Unfortunately he often chooses the quiet side streets, where his prisoner may have a chance to buy his freedom.

If he pays a few dollars, the poor vigilante is perfectly willing to lose him, after making sometimes the pretence of a struggle to blind the lookers-on, if there be any curious enough to interest themselves. This man in khaki is often "the terror of the innocent, the laughing-stock of the guilty." The poor man or the foreign sailor, if he stagger ever so little, is sure to be "run in." The Argentine law-keeper (?) is provided with both sword and revolver, but receives small remuneration, and as his salary is often tardily paid him, he augments it in this way when he cannot see a good opportunity of turning burglar or something worse on his own account. When he is low in funds he will accost the stranger, begging a cigarette, or inviting himself at your expense to the nearest cafe, as "the day is so unusually hot." After all, we must not blame him too much - his superiors are far from guiltless, and he knows it. When Minister Toso took charge of the Provincial portfolio of Finance, he exclaimed, "C-o! Todos van robando menos yo!" ("Everybody is robbing here except I.") It is public news that President Celman carried away to his private residence in the country a most beautiful and expensive bronze fountain presented by the inhabitants of the city to adorn the principal plaza. [Footnote: Public square.] The president is elected by the people for a term of three years, and invariably retires a rich man, however poor he may have been when entering on his office. The laws of the country may be described as model and Christian, but the carrying out of them is a very different matter.

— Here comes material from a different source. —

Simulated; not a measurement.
{"formula": "CsLiIrF6", "space_group": "P312", "property": "refractive index and optical absorption", "method": {"name": "r²SCAN by independent particles, moved to HSE06's gap, without excitons, local fields, phonons or spin–orbit coupling", "program": "dft", "known_error": "We have no test on magnets, and in our tests on 54 other crystals with direct gaps over 1.2 eV, it missed the refractive index measured below the gap by 3% on average."}, "notes": ["Spin–orbit coupling, which is left out, may change the gap and this spectrum.", "The onsets share the error of HSE06's gap. In our one test on a magnet of a 4d or 5d metal HSE06's gap was about 2 eV wider than the measured one, and in 44 magnetic insulators of 3d metals it missed by 0.7 eV on average.", "The remaining notes are on the crystal's structure and ground state.", "The magnetic orders were compared without spin–orbit coupling, which is strong on Ir, and can change which is lowest.", "r²SCAN can choose the wrong magnetic order, or give one to a crystal that really has none."], "caution": "Some of these results are doubtful; see the notes after them.", "values": {"refractive_index_at_long_wavelengths": 1.52, "electronic_permittivity": 2.31, "refractive_index_at_589_nm": 1.57, "refractive_index_at_589_nm_by_polarisation": {"across c": 1.58, "along c": 1.54}, "birefringence_at_long_wavelengths": 0.032, "birefringence_at_589_nm": 0.073, "abbe_number": null, "onset_of_direct_absorption_at_1_per_μm_eV": 2.24, "onset_above_band_gap_eV": 0.05, "onset_of_direct_absorption_at_10_per_μm_eV": 6.0, "direct_absorption_at_589_nm_per_μm": 0, "efficiency_of_an_ideal_solar_cell_0.5_μm_thick_by_direct_absorption_percent": 4.5}, "structure": {"cell": {"a": 5.286, "c": 6.632}, "sites": [["Cs", "1a", 0, 0, 0], ["Li", "1d", "1/3", "2/3", 0.5], ["Ir", "1f", "2/3", "1/3", 0.5], ["F", "6l", 0.3735, 0.0151, 0.6632]], "relaxed_in": "r²SCAN", "starting_structure": "a calculated one from the Alexandria database"}, "ground_state": {"method": "r²SCAN", "program": "dft", "energy_above_hull_meV_per_atom": 38, "magnetic_order": "ferromagnetic", "kind_of_order_is_decided_in_this_method": false}, "notes_on_the_results": {"notes": ["Every transition is moved up by 1.62 eV, which makes the least direct gap 2.19 eV, as in HSE06. That is also its band gap.", "The transition across r²SCAN's least direct gap, at M, is forbidden or nearly so: its Kane energy 2|p|²/m is under 0.01 eV. No transition at that point up to 3.0 eV higher has a mean Kane energy of 1 eV.", "The polarisations' onsets lie close together: their spread, from where one reaches 1 per μm to where all do, is 0.04 eV.", "Up to 9 eV, the mean ε₂, smoothed by 0.1 eV, has peaks of 0.25 at 2.3 eV, 1.6 at 6.2 eV, 0.17 at 7.3 eV and 2.1 at 8.8 eV.", "The mean index doesn't rise from 656 nm to 486, where it is 1.54 and 1.51, so it has no Abbe number.", "Sunlight (AM1.5G) offers 10.7 mA/cm² above the band gap of 2.19 eV, of which a film 500 nm thick on a mirror, with no reflection at its front, absorbs 2.7. With only the radiative loss of a perfect absorber with that gap, a film's efficiency would be 4.5%. That is as uncertain as the absorption near the edge.", "The shift exceeds the gap that it corrects, so the strength of the absorption near the edge is uncertain. Where that absorption is strong, the index is uncertain too, even at long wavelengths. In a magnet one shift for all transitions is crude, and those within an ion's own shell, which colour many such crystals, are missing. Its magnetic order, with its orbitals, has less symmetry than the given structure, and so adds to any difference between polarisations. Domains, or warmth, would average that part out. If p, d or f levels of Ir form a band edge, spin–orbit coupling mixes them, which can brighten a weak or forbidden transition, though not one that parity forbids.", "The order of its spins splits polarisations that the given structure makes alike, so the spread of the onsets is unsure, and the birefringence may owe something to that order.", "The remaining notes are on the crystal's structure and ground state.", "The magnetic order is undecided, since the lowest states are too close to rank with confidence.", "A distortion to a lower symmetry strains the crystal by up to 1.9% and shifts atoms by up to 0.07 Å, which is averaged out in the structure that is given.", "Without a U, the gap in r²SCAN of a compound with moments on an open d shell can be several times too narrow."]}, "run_times": {"this_property": ["HSE06 single point with band energies (9 atoms, 48 k-points, bands at 3 k-points, spin-polarised): 72 s on 16 vCPUs (Intel Xeon).", "r²SCAN single point with independent-particle optics (9 atoms, 240 k-points, 120-point k-mesh for the optics, 74 bands, k·p interpolation between the k-points, spin-polarised): 36 s on 16 vCPUs (Intel Xeon).", "r²SCAN single point with independent-particle optics (9 atoms, 240 k-points, 1 k-point for the optics, 18 empty bands, spin-polarised): 51 s on 16 vCPUs (Intel Xeon).", "Together these used 42 vCPU-minutes."]}}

Some of the laws are excellent and worthy of our imitation, such as, for example, the one which decrees that bachelors shall be taxed. Civil elections are held on Sundays, the voting places being Roman Catholic churches.

Both postmen and telegraph boys deliver on horseback, but such is the lax custom that everything will do to-morrow. That fatal word is the first the stranger learns - manana.

Comparatively few people walk the streets. "No city in the world of equal size and population can compare with Buenos Ayres for the number and extent of its tramways." [Footnote: Turner's "Argentina."] A writer in the Financial News says: "The proportion of the population who daily use street-cars is sixty-six times greater in Buenos Ayres than in the United Kingdom."

This Modern Athens, as the Argentines love to term their city, has a beautiful climate. For perhaps three hundred days out of every year there is a sky above as blue as was ever seen in Naples.